Once Upon a Time… in Hollywood

Once Upon a Time… in Hollywood ★★★½

Once Upon a Time in Hollywood is probably one of the most anticipated films of this year by most cinephiles. Yet, here I stand not being nearly as impressed as everyone else seem to be. Look, I don't hate this film, and I'm not trying to do some hot take here. I was entertained by Quentin Tarantino's ninth film, but I was also underwhelmed by it. I should also mention that this review will have minor spoilers.

This film has one big strength that I highly appreciate. Leonardo DiCaprio's Rick Dalton is the best and most engaging role DiCaprio has ever played. Not only does he get to show his vast acting range here, he does it with aplomb. He's so damn great here that I wish this film had been solely about him and his rise and fall in Hollywood. I would have loved to actually see footage of those faux-Italian westerns he starred in. The production design is also top-notch, with every set, poster, vehicle, costume and even dog food cans all feeling appropriate for the time period. Combine this with a great 60's soundtrack and Robert Richardson's solid cinematography, and you have a film that oozes an awesome atmosphere. At times, it even reminded me positively of Jackie Brown in terms of being more of a "hangout" film rather than a witty action/gangster film, and I wish I could have appreciated this more than I do after watching this film.
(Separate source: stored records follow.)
          2       0.0000     18.9510      0.0000           0.0000     30.4238      0.0000
          3       6.1256     -0.0000     55.0259           6.1256     -0.0000     66.0201
          (      33.3664     38.0217      0.7252 ) (      44.6532     37.5670      0.7274 )
    6     1      26.1222     -0.0000     -9.3738          37.5156     -0.0000     -9.3738
          2      -0.0000     18.9510      0.0000          -0.0000     30.4238      0.0000
          3      -6.1256      0.0000     55.0259          -6.1256      0.0000     66.0201
          (      33.3664     38.0217      0.7252 ) (      44.6532     37.5670      0.7274 )
    7     1      26.1222      0.0000      9.3738          37.5156      0.0000      9.3738
          2       0.0000     18.9510      0.0000           0.0000     30.4238      0.0000
          3       6.1256     -0.0000     55.0259           6.1256     -0.0000     66.0201
          (      33.3664     38.0217      0.7252 ) (      44.6532     37.5670      0.7274 )
    8     1      26.1222     -0.0000     -9.3738          37.5156     -0.0000     -9.3738
          2      -0.0000     18.9510     -0.0000          -0.0000     30.4238     -0.0000
          3      -6.1256      0.0000     55.0259          -6.1256      0.0000     66.0201
          (      33.3664     38.0217      0.7252 ) (      44.6532     37.5670      0.7274 )
    9     1      26.2945     -2.9731      1.8231          37.6878     -2.9731      1.8231
          2       3.4745     83.9451     20.1306           3.4745     95.4179     20.1306
          3       1.4540     29.8621     60.1452           1.4540     29.8621     71.1393
          (      56.7949     73.5535      0.5036 ) (      68.0817     73.4989      0.5103 )
   10     1      26.2945      2.9731     -1.8231          37.6878      2.9731     -1.8231
          2      -3.4745     83.9451     20.1306          -3.4745     95.4179     20.1306
          3      -1.4540     29.8621     60.1452          -1.4540     29.8621     71.1393
          (      56.7949     73.5535      0.5036 ) (      68.0817     73.4989      0.5103 )
   11     1      26.2945      2.9731      1.8231          37.6878      2.9731      1.8231
          2      -3.4745     83.9451    -20.1306          -3.4745     95.4179    -20.1306
          3       1.4540    -29.8621     60.1452           1.4540    -29.8621     71.1393
          (      56.7949     73.5535      0.5036 ) (      68.0817     73.4989      0.5103 )
   12     1      26.2945     -2.9731     -1.8231          37.6878     -2.9731     -1.8231
          2       3.4745     83.9451    -20.1306           3.4745     95.4179    -20.1306
          3      -1.4540    -29.8621     60.1452          -1.4540    -29.8621     71.1393
          (      56.7949     73.5535      0.5036 ) (      68.0817     73.4989      0.5103 )
   13     1      26.2945     -2.9731      1.8231          37.6878     -2.9731      1.8231
          2       3.4745     83.9451     20.1306           3.4745     95.4179     20.1306
          3       1.4540     29.8621     60.1452           1.4540     29.8621     71.1393
          (      56.7949     73.5535      0.5036 ) (      68.0817     73.4989      0.5103 )
   14     1      26.2945      2.9731     -1.8231          37.6878      2.9731     -1.8231
          2      -3.4745     83.9451     20.1306          -3.4745     95.4179     20.1306
          3      -1.4540     29.8621     60.1452          -1.4540     29.8621     71.1393
          (      56.7949     73.5535      0.5036 ) (      68.0817     73.4989      0.5103 )
   15     1      26.2945      2.9731      1.8231          37.6878      2.9731      1.8231
          2      -3.4745     83.9451    -20.1306          -3.4745     95.4179    -20.1306
          3       1.4540    -29.8621     60.1452           1.4540    -29.8621     71.1393
          (      56.7949     73.5535      0.5036 ) (      68.0817     73.4989      0.5103 )
   16     1      26.2945     -2.9731     -1.8231          37.6878     -2.9731     -1.8231
          2       3.4745     83.9451    -20.1306           3.4745     95.4179    -20.1306
| 600 | 3×10¹⁹ | −0.143 | −394 | −340 | −341 | −348 | −347 | 1.42×10¹⁷ |
| 600 | 10²⁰ | −0.078 | −292 | −233 | −234 | −243 | −243 | 4.53×10¹⁷ |
| 600 | 3×10²⁰ | −0.011 | −204 | −131 | −131 | −145 | −150 | 1.19×10¹⁸ |
| 600 | 10²¹ | +0.091 | −132 | 0 | +10 | −44 | −73 | 2.35×10¹⁸ |
| 900 | 10¹⁷ | −0.692 | −921 | −854 | −847 | −867 | −875 | 3.41×10¹⁴ |
| 900 | 3×10¹⁷ | −0.607 | −826 | −759 | −752 | −772 | −780 | 1.02×10¹⁵ |
| 900 | 10¹⁸ | −0.513 | −723 | −655 | −649 | −668 | −676 | 3.41×10¹⁵ |
| 900 | 3×10¹⁸ | −0.428 | −628 | −561 | −554 | −573 | −582 | 1.02×10¹⁶ |
| 900 | 10¹⁹ | −0.334 | −524 | −457 | −450 | −470 | −478 | 3.39×10¹⁶ |
| 900 | 3×10¹⁹ | −0.248 | −430 | −362 | −355 | −375 | −383 | 1.01×10¹⁷ |
| 900 | 10²⁰ | −0.151 | −327 | −256 | −248 | −270 | −280 | 3.24×10¹⁷ |
| 900 | 3×10²⁰ | −0.056 | −234 | −157 | −147 | −174 | −187 | 8.77×10¹⁷ |
| 900 | 10²¹ | +0.079 | −128 | −45 | −18 | −70 | −92 | 2.06×10¹⁸ |

With four different tenths of the k-points left out of the fit, the mean S at 300 K and 10¹⁹ electrons per cm³ is −407.0, −404.1, −405.0 and −405.7.

#### Limits

The error bar on a Seebeck coefficient from the bands alone is its largest change when a tenth of the k-points is left out of the fit. That covers the sampling alone, and not the functional or the model. Along [1 0 0] and (0.07, 0.91, −0.41) the electrons' mass is over 3, so their motion that way would be by hopping, and band transport's values along it aren't to be believed. Spin–orbit coupling is left out of S2 and S1, though heavy elements make up much of a band edge in the run that relaxed the cell, so that side's mass is uncertain. No power factor of S2 is given for holes. The holes' conductivity mass is over 3 electron masses, so they would go only about an atomic spacing between collisions, and band transport doesn't describe them. No power factor of S2 is given for electrons. It would need the static permittivity and the elastic constants of this cell from DFT. The holes are so heavy that they may hop, and the Seebeck coefficient of a band then doesn't apply. The bands are taken as rigid, and as they are at 0 K. Whether the crystal can be doped so far, or survives these temperatures, isn't decided here.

Where the film fails to impress me is with its scatterbrained focus and paper-thin story. Yeah, after my most recent retrospective on Tarantino earlier this year, I do admit that Tarantino will always be style over substance, even though there are instances where they blend together wonderfully. I mean, Pulp Fiction still held up for me, despite it also being scatterbrained and having minimal focus on narrative. But, what Pulp Fiction has, which Once Upon a Time in Hollywood lacks is a vibrant world with amazing characters that are all fleshed out. Once Upon a Time in Hollywood only has Rick Dalton; I couldn't care less about the other characters. Sharon Tate is nothing but a glorified symbol of New Hollywood which fell flat to me, because Margot Robbie doesn't have much to work with. If Sharon Tate is going to be a symbol of the joy of the 60's, make her more interesting by actually making a character out of her, Quentin! Cliff Booth is too bland for my liking, and he only became interesting towards the end. And no, he didn't need that Bruce Lee scene to establish his badassery; I thought it would have been more effective to give him kind of a word-of-mouth mythology which would build up his eventual heroics at the climax. The film also spent way too much time at the Spahn ranch with the Manson family. They were not interesting at any point to me, and I think you could have cut Cliff's visit at the ranch out, without it affecting the story in the slightest.

In conclusion, Once Upon a Time in Hollywood was fun while it lasted, but I also think it should have been much better than it ultimately was. Tarantino might find this very personal to himself, but I wish he would have done more to help immerse his audience into the revised version of history he had created here.